Since 2011, Patil and his colleagues have been tracking snow geese and black brants, another goose species, in the salt marshes in Alaska’s Colville River Delta. At a conference in 2019, Patil presented his findings: since 2011, the site’s snow goose population has soared, growing an average of 35 percent each year. Over the same time, global warming means spring snowmelt is coming roughly 17 days earlier. The snow geese produced more goslings in years with earlier thaws.
“The species, at least in the short term, seems to be benefiting from one of the results of a warming trend,” Patil says.
The team’s analyses, however, suggest that the population boom can’t be explained entirely by a sudden explosion of fluffy yellow goslings. Some adult geese must be migrating into the area to account for the observed increases, Patil says, perhaps from other breeding sites in the Arctic that they’ve overgrazed.
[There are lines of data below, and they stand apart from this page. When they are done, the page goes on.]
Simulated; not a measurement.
{"property": "core-level binding energies and their shifts (XPS)", "surface": "bare NiSi(010), in the setting Pnma, whose b is the shortest axis", "species": "Pt(MeCp)Me3 (trimethyl(methylcyclopentadienyl)platinum), adsorbed whole. Its Pt is bonded to 1 Si of the surface; 1 of its C is bonded to 1 Si of the surface. Within the adsorbate 3 Pt–C bonds opened.", "structure_from": "r²SCAN+rVV10 in our DFT code relaxed it, after a search with a learned potential. It's the lowest structure found in which the adsorbate stays whole, but the search also met a lower product of a reaction. In that functional it lies at -1.73 eV from the clean slab and the free adsorbate.", "series": ["Core levels after adsorption of Pt(MeCp)Me3 on bare silicides and aluminides, changing the compound"], "slab": "The slab was cut from the bulk crystal, with 5 atomic layers. The lowest 2 are held at the bulk's places. Here its cell has 40 Ni, 40 Si, Pt, 9 C and 16 H in all, on 1.13 nm², which makes 0.89 of the added species per nm². This five-layer slab takes a (1×2) distortion of up to 0.5 Å, which is calculated and not a measured one, and an adsorbate can change it. The clean face is metastable, as a rearranged form of a slab of 80 atoms lies about 0.1 eV lower in r²SCAN+rVV10.", "definition": "A binding energy is the energy that takes one electron out of that atom's core shell, with the other electrons relaxed and the nuclei held, as in the main line of an X-ray photoelectron spectrum (XPS). It counts from the Fermi level. For a shift from a gas, the clean face's work function is added. A shift is this line less the other, so that a positive one is a higher binding energy. Its initial-state part is the change in the depth of the shell's Kohn–Sham level without a hole, and its final-state part is the rest, which is negative where the hole is better screened. Satellites, multiplets and vibrations are left out.", "method": "Plane-wave PAW DFT in VASP 6.6.1, in r²SCAN, RPBE and PBEsol, all on that one structure, with a cutoff of 450 eV, real-space projectors, Gaussian smearing of 0.15 eV, a shifted 3×3 mesh, and the Coulomb kernel cut off across the vacuum. The PAW files are Ni, Si_GW, Pt, C and H. Each energy is the difference of two self-consistent total energies, with and without the hole (ΔSCF). The hole is spherical and has no spin, and the rest of the core is frozen. The runs have no spin. The electron goes to the Fermi level. Our own classical correction, for a charge and its mirror image with the calculated dipole, takes out the repulsion of the hole's periodic images. Charges are Bader's, from critic2, and count the hole's own. They're only a rough guide to a shift, since a hole makes its atom's basin swell, and the border between two atoms of one element moves easily. So a species' gain of Bader electrons overstates what the hole draws from the slab, most of all where its atom is bonded to the surface. A bond here is a distance within about 0.4 Å of the sum of two covalent radii.", "scale": "The calculation gives only differences, so each functional is made to match one measured line of each element, which no shift depends on: Pt 4f7/2 at 71.07 eV from the Fermi level in platinum (as given by NIST Technical Note 1289); C 1s at 290.84 eV in CH4 gas (as given by Wang and Chong, 2025); Si 2p3/2 at 107.1 eV in SiH4 gas (our estimate from the 107.3 eV that Ozaki et al., 2016 give for Si 2p, which we take for the doublet's centre); Ni 2p3/2 at 852.8 eV from the Fermi level in NiAl (as given by Hsu et al., 1988).", "known_errors": "Our lab check was on faces of metals, clean and with atoms or small molecules. r²SCAN missed 19 measured shifts of the substrate's own top atoms by 0.07 eV on average, or 20% of their mean size (RPBE by 0.06 eV and PBEsol by 0.06 eV), and by 0.1 at most, and had the right sign in 15 of the 15 of 0.2 eV or more. It missed 34 binding energies by 0.20 eV on average, or 0.05% (RPBE by 0.26 eV and PBEsol by 0.27 eV), and by 0.7 at most. In a change of those from one species or surface to another it missed by 0.29 eV, or 23% of the changes' mean size. That met our own marks. It had no case like this one, with such a species on this sort of substrate, so these values' errors may be larger. A transition metal's own line in a compound is less sure: r²SCAN missed 6 measured shifts of Ti, Cr, Fe and Co between gases by 0.45 eV on average, or 18% (HSE06 by 0.30 eV). The scale of Pt and Ni is set in a metallic crystal, and carries over to other materials less well. On such scales r²SCAN's binding energies of gases were off from measurements by -0.1 to +0.1 eV for Sn, -1.2 to -0.3 eV for Ti, -1.1 to -0.3 eV for Cr, +0.3 to +0.4 eV for Fe and +0.2 to +0.9 eV for Co (at most 0.3%), and no other element was tested. A distance between such a line and another element's has that error too, and shifts between like compounds should be surer. In the tests by which we chose the PAW files, r²SCAN's shifts between molecules differed on average from those of all-electron PySCF, whose whole core relaxes, by 0.10 eV for Pt (7%; 3 molecules; 0.07 eV in the final-state part alone), 0.06 eV for C (1%; 10 molecules; 0.03 eV in the final-state part alone), 0.06 eV for Si (2%; 6 molecules; 0.06 eV in the final-state part alone) and 0.00 eV for Ni (in a shift of only 0.2; 2 molecules; 0.18 eV in the final-state part alone). In tests on Al, Cu or Ru, a line moved by 0.02 eV on average and 0.07 at most with the holes twice as far apart, at the same coverage (6 holes, in PBEsol); by 0.01 eV on average and 0.02 at most with a finer k-mesh (6 holes, in PBEsol); by 0.04 eV on average and 0.14 at most with a cutoff of 600 eV and exact projectors (6 holes, in r²SCAN). At the top of a tall species the holes' distance moved one by 0.11 eV. No thicker slab of a metal was tested. No shift of a surface species from a free molecule was checked against measurements, and such a one also has the error of the face's vacuum level. The lines are for this coverage, and include the field of the species in the other cells. In three PBEsol tests outside metals, a quarter of the coverage moved a line by 0.14 to 0.37 eV, or 14 to 27% of the species' change to the vacuum level. A line also depends on its structure: bonds 0.02 Å shorter moved one molecule's Hf 4f by 0.22 eV.", "doubts_on_the_structure": ["It counts as whole, but has 4 Pt–C bonds stretched by over 18%, and so has gone part of the way to a reaction."], "substrate": {"about": "Its own lines are of a hole in a supercell of 96 atoms of the bulk crystal, at the slab's calculated lattice. The scales' crystals have lattices of their own, so even a pure metal's line can differ a little from the one that sets its scale.", "binding_energy_eV": {"Ni 2p3/2": {"r²SCAN": 853.74, "RPBE": 853.68, "PBEsol": 853.66}, "Si 2p3/2": {"r²SCAN": 99.57, "RPBE": 99.68, "PBEsol": 99.77}}, "clean_face's_work_function_eV": {"r²SCAN": 4.72, "RPBE": 4.54, "PBEsol": 4.73}, "work_function_with_the_species_in_r²SCAN_eV": 4.09}, "lines": [{"line": "Pt 4f7/2", "atom": "Pt1", "which_is": "Pt in Pt(MeCp)Me3, bonded to 4 C, and to Si of the surface", "atoms_like_it_with_itself": 1, "bond_lengths_ang": {"C": [2.04, 2.05, 2.11, 2.32], "surface Si": [2.47]}, "height_over_the_clean_face's_outermost_heavy_atom_ang": 2.6, "binding_energy_eV": {"r²SCAN": 73.07, "RPBE": 72.83, "PBEsol": 72.71}, "shifts": [{"from": "free Pt(MeCp)Me3's Pt bonded to 8 C", "eV": {"r²SCAN": -1.21, "RPBE": -1.35, "PBEsol": -1.26}, "initial-state_part_in_r²SCAN_eV": 1.11, "final-state_part_in_r²SCAN_eV": -2.32}], "in_r²SCAN": {"bader_charge_without_and_with_the_hole_e": [0.21, 0.16], "species'_gain_of_bader_electrons_with_the_hole": 0.92, "correction_for_the_hole's_images_already_included_eV": 0.0}}, {"line": "C 1s", "atom": "C2", "which_is": "C in Pt(MeCp)Me3, bonded to H and 2 C, and to Si 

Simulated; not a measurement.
{"formula": "Cu2ZnGeS4", "space_group": "Pmn2_1", "property": "point defect", "of": {"defect": "Li on Zn's site"}, "method": {"name": "r²SCAN supercell at one k-point, searched from several starting structures in PBEsol, corrected for its size, and set against HSE06's band edges", "program": "VASP 6.6.1, with our DFT code for the band edges and the permittivity, and pydefect 0.10.1 for the correction", "known_error": "Twenty-four acceptors' levels were 0.26 eV from measured ones on average, and mostly too deep; formation energies were 0.5 eV off for Schottky and Frenkel pairs, nearly all in halides, and a like calculation of neutral oxygen vacancies was 0.8 eV off."}, "notes": ["Charges from +1 to −1 were calculated, in a supercell of 64 atoms whose images lie 11.6 Å apart. There, at one mean-value k-point, away from Γ, VASP relaxed six defect structures with PBEsol, and then, with r²SCAN, the best at each charge that the defect held. A relaxation stops, often at its first step in the second functional, once it is predicted to gain under 4 meV more in the first or 8 meV in the second, and that gain is counted. One that runs out of steps may have up to 50 meV left. The size correction (after Kumagai and Oba) uses a static permittivity of 9.3 to 10.2 by axis.", "Only the nearest neighbours are listed, so longer bonds may be left out.", "The remaining notes are on the crystal's structure and ground state.", "A real form can lie above another if it is made at high pressure or temperature. DFT can also misrank two forms, as r²SCAN puts rutile above anatase, and hcp Co above bcc.", "r²SCAN puts Cu's and Ag's filled d levels too high, so such a compound's gap is typically 0.6 to 1.1 eV too narrow, and can close."], "caution": "The crystal's structure or ground state is in some doubt; see the notes after the results.", "structure": {"cell": {"a": 7.414, "b": 6.482, "c": 6.17}, "sites": [["Cu", "4b", 0.2492, 0.17, 0], ["Zn", "2a", 0, 0.3437, 0.4924], ["Ge", "2a", 0, 0.6672, 0.9924], ["S", "2a", 0, 0.341, 0.8723], ["S", "2a", 0, 0.678, 0.3571], ["S", "4b", 0.2441, 0.8379, 0.8686]], "relaxed_in": "r²SCAN", "starting_structure": "a calculated one from the Materials Project"}, "values": {"host_band_gap_eV": 1.77, "stable_charges": [0, -1], "transition_levels": [{"charges": "0/-1", "above_valence_band_eV": 0.09, "below_conduction_band_eV": 1.68, "kind": "shallow acceptor"}], "formation_energy_with_fermi_level_at_valence_band_top_eV": {"0": 0.8, "-1": 0.89}, "formation_energy_with_fermi_level_in_mid_gap_eV": 0.01, "growth_for_these_energies": {"favours_the_defect": "most", "chemical_potentials_from_elements_at_0_K_eV": {"Li": -2.26, "Zn": -1.35}, "in_equilibrium_with": ["solid ZnS from the Materials Project", "solid Cu₅Ge₂S₇ (structure by analogy)", "solid Li₂ZnGeS₄"]}}, "ground_state": {"method": "r²SCAN", "program": "our DFT code", "energy_above_hull_meV_per_atom": 6, "magnetic_order": "none"}, "notes_on_the_results": {"notes": ["Aligned by the mean electrostatic potential, HSE06's valence-band top lies 0.67 eV below r²SCAN's, and its conduction-band bottom 0.17 eV above r²SCAN's, whose gap is 0.93 eV with the supercell's settings. Unless it is said below, a deep level stays put while those edges move, so its depth changes by that edge's shift.", "The level (0/−1) is shallow: no deeper state of its hole was found by a search that began in PBEsol, and a hydrogen-like model with a calculated band mass of 0.64 free-electron masses binds it by roughly 0.091 eV.", "At a charge of −1, it has 4 S at 2.37 to 2.41 Å, where Zn had 4 S at 2.32 to 2.36 Å.", "With the Fermi level less than 0.88 eV below the conduction-band bottom its energy is below zero, so it would form until it had pushed the Fermi level back.", "The remaining notes are on the crystal's structure and ground state.", "The crystal lies 6 meV per atom above another structure of this formula, one from our own calculations in space group I-4."]}, "run_times": {"this_property": ["Our DFT code, r²SCAN single point (16 atoms, 36 k-points): 16 s on 4 vCPUs (AMD EPYC).", "Our DFT code, HSE06 single point with band energies (16 atoms, 54 k-points, bands at 1 k-point): 2.0 min on 16 vCPUs (AMD EPYC).", "Our DFT code, r²SCAN single point with band energies (16 atoms, 64 k-points, bands at 4 k-points): 22 s on 4 vCPUs (AMD EPYC).", "Our DFT code, r²SCAN DFPT Γ-point phonons, permittivity and Born charges with their ground state (16 atoms, 96 k-points, 294-point k-mesh for the density and further k-points of its own for the field's response): 3.4 min on 16 vCPUs (AMD EPYC).", "pydefect, finite-size charge corrections, 5 runs: 2 to 3 s each on 4 vCPUs, summing to 11 s.", "Its runs, timed or not, include those on the perfect crystal, and any on an element, but not those behind its hull of competing phases."]}}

so the edges leave out any 4f levels.", "By our own rule, a cell is partly crystallised if its cations' strongest Bragg peak is over half a perfect crystal's. Glassy ones have 0.15 to 0.4 of it, and some lie between.", "The hybrid's gaps of these glasses can miss those of real films by about 2 eV either way. Silica's is 9.9 eV against a measured 8.9 (Afanas'ev and Stesmans, 2000), and MgO's barriers on GaN are 2.3 eV for holes and 0.1 for electrons, against a measured 1.2 and 2.8 (Supardan and colleagues, 2019)."], "quench_ps": 13.8, "partly_crystallised": false, "strongest_bragg_peak_of_the_cations": 0.203, "barriers_ev": {"electrons": 0.523, "holes": 1.28}, "r2scan_gap_at_one_k_point_ev": 2.757, "largest_force_left_ev_angstrom": 0.183, "structure_from_learned_potential": {"lattice_angstrom": [[9.228, 5.328, 0.0], [-9.228, 5.328, 0.0], [0.0, 0.0, 45.201]], "sites_fractional": [["Si", 0.0023, 0.5003, 0.606], ["Si", 0.1611, 0.8301, 0.6061], ["Si", 0.9986, 0.9961, 0.6065], ["Si", 0.1714, 0.3349, 0.6074], ["Si", 0.3319, 0.6703, 0.6055], ["Si", 0.3347, 0.1681, 0.6069], ["Si", 0.4988, 0.5035, 0.6041], ["Si", 0.6616, 0.8312, 0.6068], ["Si", 0.5022, 0.0016, 0.6053], ["Si", 0.6662, 0.3318, 0.6069], ["Si", 0.8285, 0.6676, 0.6064], ["Si", 0.8354, 0.1672, 0.6057], ["C", 0.1654, 0.6674, 0.5916], ["C", 0.3319, 0.9996, 0.5937], ["C", 0.1666, 0.1658, 0.5933], ["C", 0.3308, 0.5021, 0.5919], ["C", 0.4988, 0.8344, 0.5917], ["C", 0.5005, 0.3335, 0.5925], ["C", 0.6659, 0.6685, 0.5914], ["C", 0.8322, 0.9987, 0.5934], ["C", 0.6685, 0.168, 0.592], ["C", 0.8326, 0.5003, 0.5938], ["C", 0.9969, 0.8309, 0.5918], ["C", 0.0029, 0.333, 0.593], ["Si", 0.1664, 0.6668, 0.5503], ["Si", 0.3328, 0.9999, 0.551], ["Si", 0.1666, 0.1666, 0.551], ["Si", 0.3324, 0.5004, 0.5504], ["Si", 0.4999, 0.8333, 0.5503], ["Si", 0.5002, 0.333, 0.5506], ["Si", 0.6669, 0.6674, 0.5502], ["Si", 0.833, 0.9995, 0.551], ["Si", 0.6671, 0.167, 0.5504], ["Si", 0.833, 0.5001, 0.5511], ["Si", 0.9992, 0.8326, 0.5504], ["Si", 0.001, 0.3333, 0.5508], ["C", 0.1667, 0.5, 0.5368], ["C", 0.3333, 0.8333, 0.5368], ["C", 0.1667, 1.0, 0.5368], ["C", 0.3333, 0.3333,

Increased migration and growing numbers of goslings could both be consequences of climate change, says Bart Nolet, an ecologist at the Netherlands Institute of Ecology who wasn’t involved in the research. “Springs are starting earlier in the Arctic, possibly driving immigration from more southerly breeding areas,” he says. “It is therefore difficult to disentangle the factors driving the population development, but at least we can see their cumulative effects.” Long-term studies like this one are vital for determining those effects, he adds.
Snow geese might be more able to take advantage of earlier snowmelt than other birds. Even if they arrive at the breeding site before new greenery has sprouted, their serrated beaks allow them to pull up buried roots and plant parts. And if they still can’t get enough food, they can use their energy reserves to lay their eggs.
While snow geese have been arriving at the Colville River Delta sooner and sooner, Patil says black brants seem to have a more cautious approach. Black brants aren’t as flexible in their breeding. If they arrive too soon in the Arctic and find snow on the ground, they might have to delay reproducing, which could make it hard for their goslings to compete with other birds when they finally hatch. Though their population also increased during the study period, it did so more slowly—by about 10 percent per year. And fewer black brant goslings survived in years with earlier snowmelt, suggesting that warmer springs aren’t entirely good for them.
Although snow geese at this site don’t seem to be experiencing any such trade-offs, that could change, Patil says. The Arctic is warming faster than the rest of the planet, so it can be hard for birds to time their migrations correctly. Snow geese may eventually start arriving so soon that their goslings can’t find enough food.
Researchers are also concerned that snow geese may overgraze their lush Arctic habitat and that their population growth may hurt other bird species that share their turf. The story of how climate change transforms an ecosystem will never be straightforward, Patil says. “There’s always going to be winners and losers.”